Photo: Kyle Tyler went 7-1 with a 2.64 ERA for the Burlington Bees this season. (Steve Cirinna/Burlington Bees)
By John Bohnenkamp
Kyle Tyler remembered his last rough outing with the Burlington Bees.
Tyler gave up six earned runs, including two home runs, in a 13-10 loss to the Quad Cities River Bandits on May 31.
Tyler had a 4.34 ERA after that game, his 10th appearance of the season.
“I gave up four or five runs on decent pitches,” Tyler said. “From then on out, I just told myself something had to change. I guess it was more a mental block than anything.”
Something changed, for the better, and it earned Tyler a promotion from the Bees to the Los Angeles Angels’ High-A team at Inland Empire last week.
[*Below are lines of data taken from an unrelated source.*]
{"formula": "monoclinic Hf3TiSe8", "sg": "P2/m", "case": "freestanding sheet, 2-layer slab", "xc": "HSEsol", "remark": "doubtful: this k-mesh is coarse for a metal", "electron affinity χ [eV]": 5.16}
{"formula": "monoclinic Ca3Mg7Zn4", "sg": "C2/m", "case": "indium incorporated on the magnesium sublattice (InMg) (3-fold site), 1 out of 21", "xc": "DFT (PBEsol)", "electronic density of states near the Fermi level (within about 0.4 eV) [states/eV per atom]": 0.549}
{"formula": "monoclinic Co2Au10In3Sn", "sg": "Cm", "xc": "DFT (PBEsol)", "net spin moment [Bohr magnetons per atom]": 0.16}
{"formula": "trigonal Ga5Al3N7P", "sg": "P3m1", "case": "germanium incorporated on the gallium sublattice (GeGa) (site 3 of 5), 1 out of 15", "xc": "PET-OMAD-S (machine-learned potential)", "substitution energy E_sub [eV]": 1.48}
{"formula": "WAl12", "sg": "Im-3", "case": "Pb substituting for Al, 1 in 24", "xc": "DFT (PBEsol)", "remark": "doubtful", "substitution energy E_sub [eV]": 1.20}
{"formula": "monoclinic TaCo2Te3", "sg": "P21/m", "xc": "SOGGA", "remark": "doubtful: it includes the strain energy of another functional's geometry", "formation energy per atom [eV per atom]": -0.24}
{"formula": "1T-NbTe2", "sg": "P-3m1", "xc": "DFT (LDA)", "electronic density of states near the Fermi level (within about 0.4 eV) [states/eV per atom]": 0.607}
{"formula": "IrCoAl2", "sg": "P4/mmm", "case": "(110) surface, 6.2 Å film", "xc": "DFT (r2SCAN)", "net spin moment [Bohr magnetons per atom]": 0.21}
{"formula": "orthorhombic Hf3TiAu4", "sg": "Fmm2", "xc": "DFT (r2SCAN)", "remark": "doubtful: two programs disagree under PBEsol", "electronic density of states near the Fermi level (within about 0.4 eV) [states/eV per atom]": 0.583, "largest on-site spin moment [μB]": 1.342, "ΔE_mix vs. Pmma TiAu and Pmma HfAu [meV atom⁻¹]": -44.72}
{"formula": "SrMg2CrN4", "sg": "Pmn21", "case": "O substituting for N (site 1 of 3), 1 in 16", "xc": "DFT (r2SCAN)", "calculated energy separation between the highest filled and lowest empty states [eV]": 0.456}
{"formula": "hexagonal Pd2Bi(10-10)", "sg": "P-62m", "case": "film thickness 20.0 Å", "xc": "HSEsol", "WF [eV]": 4.51}
{"formula": "triclinic TiCrCo10", "sg": "P1", "xc": "DFT (r2SCAN)", "remark": "doubtful", "electronic density of states near the Fermi level (within about 0.4 eV) [states/eV per atom]": 1.027, "DOS spin polarization near EF [%]": -41.14, "largest on-site spin moment [μB]": 1.683}
{"formula": "tetragonal ZnIn2SiN4", "sg": "I-42m", "xc": "DFT (r2SCAN)", "calculated bandgap [eV]": 1.31}
{"formula": "hexagonal Ti3AuN2", "sg": "P63/mmc", "xc": "BEEF-vdW", "electronic density of states near the Fermi level (within about 0.4 eV) [states/eV per atom]": 0.603}
{"formula": "Mg2YSnN", "sg": "P4/mmm", "case": "neutral N vacancy, 30-atom cell, from the pure elements", "xc": "DFT (PBEsol)", "ΔEf [eV]": 2.59}
{"formula": "trigonal RuGa2Al6", "sg": "P31m", "xc": "AM05", "electronic density of states near the Fermi level (within about 0.4 eV) [states/eV per atom]": 0.292}
{"formula": "alpha-Sn", "sg": "Fd-3m", "xc": "r2SCAN-L", "electronic density of states near the Fermi level (within about 0.4 eV) [states/eV per atom]": 0.067}
{"formula": "hexagonal Zr3Ru2NiGa3", "sg": "P-62m", "xc": "DFT (r2SCAN)", "unit-cell edge length a [Å]": 7.154, "cell parameter along the c axis [Å]": 3.333, "mass per unit volume [g/cm^3]": 8.358, "average nearest-neighbour interatomic distance [Å]": 2.618, "smallest interatomic separation [Å]": 2.475}
{"formula": "ZnTiN2", "sg": "Pna21", "case": "(010) surface, 13.0 Å film", "xc": "DFT (r2SCAN)", "γ_surf [J/m^2]": 1.80}
{"formula": "monoclinic Co3Ga2Sn2", "sg": "C2/m", "xc": "HISS", "calculated bandgap [eV]": 0.00}
{"formula": "CeGa2", "sg": "P6/mmm", "case": "(11-20) surface, 4.2 Å film", "xc": "hybrid DFT (HSE06)", "electronic density of states near the Fermi level (within about 0.2 eV) [states/eV per atom]": 0.660, "DOS spin polarization near EF [%]": 12.41, "largest on-site spin moment [μB]": 1.137}
{"formula": "HfPd2Au6", "sg": "C2/m", "xc": "r2SCAN+SOC", "remark": "doubtful: it includes the strain energy of another functional's geometry", "formation energy per atom [eV per atom]": -0.35}
{"formula": "monoclinic Ba2SiS4", "sg": "P21/m", "xc": "DFT (r2SCAN)", "unit-cell edge length a [Å]": 6.676, "lattice parameter b [Å]": 6.777, "cell parameter along the c axis [Å]": 8.933}
{"formula": "trigonal LaRh2O6", "sg": "P-31m", "xc": "DFT (PBEsol)", "net spin moment [Bohr magnetons per atom]": 0.29}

From that game on, Tyler went 6-1 with a 1.60 ERA in 11 games. He allowed 38 hits in 56 ⅔ innings, striking out 44.
Tyler, 7-1 with a 2.68 ERA for the Bees this season, closed his time with the team by allowing just three hits and striking out five in five scoreless innings in a 3-0 win over Kane County on Aug. 11 at Community Field. He was promoted three days later.
Tyler was 3-0 with a 1.93 ERA in June that included two unusual complete games — he threw five innings in back-to-back rain-shortened wins — and 2-1 with an 0.96 ERA in July. He was 1-0 with an 0.90 ERA in August when he was promoted.
“I feel like it’s gone pretty good,” Tyler said of his season. “A little rocky at the beginning, but with a few adjustments, and I’ve had some time for pitch development, it’s gone well since then.
“I don’t think there was anything wrong. I think things just weren’t working the way they should.”
Tyler left for Inland Empire while leading the Midwest League in ERA (2.60) and batting average against (.196). He was third in the league with a 1.05 ERA.
“He’s always had good command of his pitches,” Bees manager Jack Howell said. “He goes right at hitters.”
Tyler, a 20th-round pick of the Angels out of Oklahoma in last year’s Major League Baseball draft, went 1-1 with a 5.11 ERA with the Angels’ Rookie League team in Orem last season.
He was primarily a starter with the Bees, although he made five relief appearances, picking up two saves in the first two months of the season.
“Being a starter and a reliever, you get to see the world from both sides,” said Tyler, who had a similar role at Oklahoma. “Being a starter, you have time to do whatever you need to do. It’s your game, you control how it goes. Being a reliever, you come in in bad situations, or you’re lucky enough to come in in a fresh inning, and you pick up where the starter left off.”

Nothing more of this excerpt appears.